Community members have until Sept. 30 to nominate books for the University of Idaho’s 2024-25 Common Read program.
Those suggestions will be considered by the university’s Common Read Committee, which selects a book “that seeks to create a common intellectual discussion over a shared text between UI students and employees across the state, as well as Moscow residents,” according to a UI news release.
Books that address contemporary issues, can be used in a wide range of courses and are accessible to students of various reading levels will be given preference.
The Common Read book is assigned to first-year students in their writing composition courses and may be included in other general education course curriculum.
“We look for books that open our ways of thinking and seeing, that challenge our knowledge and thought processes, and that increase our knowledge and understanding,” Common Read Committee chairperson and general education director Dean Panttaja said.
Suggestions should be sent to panttaja@uidaho.edu and include title, author, area of focus (such as racism, immigration or resilience) and a brief statement about how it meets the selection committee’s criteria.
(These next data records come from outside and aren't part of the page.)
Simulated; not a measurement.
{"formula": "Sr6MnO8", "space_group": "Fm-3m", "property": "electronic permittivity and Born charges", "method": {"name": "HSE06 perturbation theory, with the ions held, on the structure from r²SCAN+U (U = 1.7 eV on Mn), in its magnetic order and averaged over that order's domains", "program": "dft", "known_error": "In our tests of HSE06 on 15 magnetic insulators, beside four in which it gave no value or didn't finish, the electronic permittivity was typically 6% from the measured one, and no crystal's mean error was much over 10%, except in two compounds of Eu, whose values were 20 and 51% too high."}, "notes": ["The indices and the reflectance, at normal incidence, hold well below the gap and above the vibrations, and the polarisability is by Clausius and Mossotti's relation.", "Tensors have x along a and y in the plane of a and b, and a Born tensor is that of the atom at its site's listed position, with a row for each direction of the field. An element's sites are numbered in the structure's order.", "The structure's stability wasn't tested in HSE06.", "The remaining notes are on the crystal's structure and ground state.", "In our tests on oxides, the gap in r²SCAN with a U missed measured ones by 0.5 eV on average, and was about as often too wide as too narrow.", "r²SCAN+U can choose the wrong magnetic order, or give one to a crystal that really has none."], "values": {"electronic_permittivity": 3.55, "refractive_index": 1.88, "principal_refractive_indices": [1.883, 1.883, 1.883], "birefringence": 0.0, "reflectance_below_the_gap": 0.094, "electronic_polarisability_Å3_per_formula_unit": 27.4, "electronic_permittivity_tensor": [[3.55, 0, 0], [0, 3.55, 0], [0, 0, 3.55]], "born_charges_e": [{"site": "Sr", "mean": 2.44, "tensor": [[2.52, 0, 0], [0, 2.4, 1.07], [0, 1.07, 2.4]]}, {"site": "Mn", "mean": 3.29}, {"site": "O1", "mean": -2.37}, {"site": "O2", "mean": -2.2, "tensor": [[-2.89, 0, 0], [0, -1.85, 0], [0, 0, -1.85]]}]}, "structure": {"cell": {"a": 9.996}, "sites": [["Sr", "24d", 0, 0.25, 0.25], ["Mn", "4a", 0, 0, 0], ["O", "8c", 0.25, 0.25, 0.25], ["O", "24e", 0.201, 0, 0]], "relaxed_in": "r²SCAN+U (U = 1.7 eV on Mn)", "starting_structure": "a guess, made by putting other elements into another crystal's structure, and relaxing or resizing it with learned potentials"}, "ground_state": {"method": "r²SCAN+U", "program": "dft", "energy_above_hull_meV_per_atom": 98, "magnetic_order": "antiferromagnetic"}, "notes_on_the_results": {"notes": ["The remaining notes are on the crystal's structure and ground state.", "The spins lie 7.1 Å or more apart and hardly couple, so they would be paramagnetic at all but the lowest temperatures."]}, "run_times": {"this_property": ["HSE06 single point (30 atoms, 8 k-points, spin-polarised): 37 s on 16 vCPUs (Intel Xeon).", "HSE06 DFPT permittivity and Born charges with their ground state (30 atoms, 8 k-points, spin-polarised): 12 min on 32 vCPUs (Intel Xeon).", "Together these used 6.4 vCPU-hours."]}}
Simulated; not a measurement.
{"formula": "Zr4IrAu", "space_group": "F-43m", "property": "Mössbauer parameters", "of": {"nucleus": "193Ir"}, "method": {"name": "r²SCAN", "program": "our DFT code", "known_error": "In our tests its isomer shifts missed 7 measured ones by 0.12 mm/s on average, of a range of 2.5, but none was in an alloy."}, "notes": ["The parameters are for atoms at rest. They are calculated with harder PAW data than usual. Velocities are for the γ ray of 73 keV. The splitting has the sign of eQVzz, for the ground level's tabulated quadrupole moment Q of +751 mb (Stone, IAEA, INDC(NDS)-0833, 2021).", "The hyperfine field rests on the calculated magnetic order, leaves out its orbital and dipolar parts, which can be as large, and isn't given as a value. It has hardly been tested at this nucleus, and may be several times off.", "The isomer shift is against Ir metal, from the density at the nucleus by a straight line that is fitted to the measured shifts of 7 sites. So few sites make the known error itself unsure, and five of them are complex ions, which we calculated in salts of our own choice. We have compared this nucleus's splitting with measurement in only one oxide, where they agreed.", "Spin–orbit coupling is left out, which can move the gradients at and beside Ir and Au. In our tests it moved some heavy elements' by next to nothing, and Bi's in Bi₂Se₃ by over half.", "The gradients are those of the magnetic state, whose order, uneven filling of the orbitals or slight distortion can give a site a gradient or an asymmetry that the structure's symmetry forbids.", "In our repeats, our DFT code's and VASP's largest splittings of this nucleus differed by over a quarter in 8 of 34 crystals."], "caution": "The crystal's structure or ground state is in some doubt; see the notes after the results.", "structure": {"cell": {"a": 12.619}, "sites": [["Zr", "16e", 0.1139, 0.1139, 0.1139], ["Zr", "24f", 0.3119, 0, 0], ["Zr", "24g", 0.5649, 0.25, 0.25], ["Ir", "16e", 0.8973, 0.8973, 0.8973], ["Au", "16e", 0.3396, 0.3396, 0.3396]], "relaxed_in": "r²SCAN", "starting_structure": "a calculated one from the Alexandria database"}, "values": {"sites": {"Ir": {"isomer_shift_mm_per_s": 2.61, "contact_hyperfine_field_T": null}}}, "ground_state": {"method": "r²SCAN", "program": "our DFT code", "energy_above_hull_meV_per_atom": 31, "magnetic_order": "ferromagnetic"}, "notes_on_the_results": {"notes": ["At Ir the calculation gives a contact hyperfine field of −12.4 T, counted as positive along the crystal's net spin moment.", "By Löwdin's projections, Ir's d orbitals hold 7.95 electrons, and dxy + dx²−y² − (dxz + dyz)/2 − dz² is −0.06, with z along the axis of Vzz. These counts move charge from anions to cations, so they compare only between sites with like neighbours, and to about 0.03 electron. A positive imbalance makes Vzz more positive, but uneven p orbitals, which aren't counted, often outweigh it.", "The remaining notes are on the crystal's structure and ground state.", "DFT often gives a metal weak moments that the real one lacks, so this one's may not be real."]}, "run_times": {"this_property": ["Our DFT code, r²SCAN single point with electric field gradients, 2 runs (24 atoms, spin-polarised, 800 eV cutoff): 4.5 min (6×6×6 k-mesh) and 8.3 min (7×7×7 k-mesh) on 16 vCPUs (Intel Xeon).", "Our DFT code, r²SCAN single point (24 atoms, 6×6×6 k-mesh, spin-polarised): 2.4 min on 16 vCPUs (Intel Xeon).", "Together these used 4.1 vCPU-hours."]}}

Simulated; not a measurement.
{"formula": "LiThAsO", "space_group": "P4/nmm", "property": "band gap", "method": {"name": "HSE06, without phonons or spin–orbit coupling, but for the values that name the coupling", "program": "dft", "known_error": "In our tests on 150 semiconductors to which it gave 1 to 4 eV, HSE06 missed the measured gap by 0.3 eV on average, and was up to about 1 eV too narrow in ionic ones."}, "notes": ["The change that spin–orbit coupling makes to the gap is from HSE06 made self-consistent with it.", "In our tests on 16 gaps under 4 eV, HSE06 with the coupling was 0.2 eV narrower than measured on average, and it can be 1 eV narrower in an ionic crystal."], "structure": {"origin_choice": 2, "cell": {"a": 3.972, "c": 8.957}, "sites": [["Li", "2a", 0.75, 0.25, 0], ["Th", "2c", 0.25, 0.25, 0.3498], ["As", "2c", 0.25, 0.25, 0.8137], ["O", "2b", 0.75, 0.25, 0.5]], "relaxed_in": "r²SCAN", "starting_structure": "a calculated one from the Open Quantum Materials Database"}, "values": {"band_gap_eV": 1.12, "gap_type": "indirect", "valence_top_at": "Γ", "conduction_bottom_at": "Z", "least_direct_gap_eV": 1.18, "least_direct_gap_at": "Γ", "band_gap_with_spin_orbit_eV": 0.93, "least_direct_gap_with_spin_orbit_eV": 0.99}, "ground_state": {"method": "r²SCAN", "program": "dft", "energy_above_hull_meV_per_atom": 0, "band_gap_eV": 0.86, "band_gap_with_spin_orbit_eV": 0.71, "magnetic_order": "none"}, "run_times": {"this_property": ["HSE06 single point with band energies, 2 runs (8 atoms): 9 s (36 k-points, bands at 1 k-point) and 14 s (147 k-points, bands at 2 k-points) on 16 vCPUs (AMD EPYC).", "HSE06+SOC single point with band energies (8 atoms, 36 k-points, bands at 1 k-point): 27 s on 16 vCPUs (AMD EPYC).", "Together these used 13 vCPU-minutes."]}}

The program, entering its 16th year, has included such books as Tara Westover’s “Educated; A Memoir” in 2018; Tommy Orange’s “There, There” in 2019; Cristina Henriquez’s “The Book of Unknown Americans” in 2020; and “Grit: The Power and Passion of Perseverance,” by Angela Duckworth, in 2021.
A talk by Florence Williams, author of the University of Idaho’s 2023-24 Common Read, “The Nature Fix: Why Nature Makes Us Happier, Healthier, and more Creative,” is set for 7 p.m. Oct. 17, in the International Ballroom of the Pitman Center, 709 Deakin Ave., Moscow.